For that kind of automated job management, one would normally use some kind of job management tool, like cron or Autosys. In some cases, however, you can use Grid Engine to solve the problem. In this post, I'll talk about how you'd configure Grid Engine to do automated job management, and the administrative implications of doing so.
Grid Engine does have a feature that can be controlled by a schedule, and that's the enabling/disabling/suspending/resuming of queues. By configuring a calendar, you can tell Grid Engine to enable, disable, suspend or resume a queue according to a specified periodic schedule. (The difference between disabling and suspending is that a disabled queue stops accepting jobs, whereas a suspended queue stops accepting jobs and suspends all currently executing jobs.)
Grid Engine also has support for checkpointing environments. While we do not provide any native checkpointing facilities, we allow you to configure the system to recognize and use whatever checkpointing environments your jobs may be using. One of the advantages given to a job by using a checkpointing environment is that Grid Engine is able to migrate the job under certain conditions. For example, when a job is suspended, if that job is using a checkpointing environment, the job can instead be migrated to another machine. A migration essentially consists of executing a checkpoint, stopping the executing job and resubmitting it. When the job is scheduled to a new machine, it can read its previous state from the last checkpoint and continue where it left off. In order for Grid Engine to know how to initiate a checkpoint, you tell it in the checkpointing environment configuration what commands to execute for what actions.

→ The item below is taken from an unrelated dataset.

Relaxed structures: CoNi5Si6

In CoNi5Si6, every Co atom was replaced by Mo, Ru or Pt. Each began in the structure of CoNi5Si6, and the atoms and the lattice relaxed within its symmetry.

Why the tangent on checkpointing? Remember that what we want to do is have a job started and stopped at scheduled times. Using calendars, we could configure a queue that is suspended during the times when our jobs aren't supposed to be running. If we submit our jobs to that queue, when the queue is suspended, the jobs will also be suspended, but that's not quite what we're looking for. That scenario doesn't provide any way for the job to do cleanup after the day's operations, and if it's caught in mid operation, that operation gets suspended until the queue is resumed, possibly leaving the data in an inconsitent state. We can, however, configure a checkpointing environment that does nothing. If when we submit our jobs to our queue, we say that they use this "null" checkpointing environment, Grid Engine will know that instead of suspending them, it can migrate them. Because the checkpointing environment has no action commands configured, the migration becomes just terminating the job and resubmitting it. Because our jobs request to be run in our special queue, and because they queue is at that point disabled, our jobs will remain pending until the next time the queue is resumed. Nifty, huh? You could also get the same effect from setting the suspend method for the queue to use
qmod -rj to reschedule the job instead of sending it the usual SIGSUSP.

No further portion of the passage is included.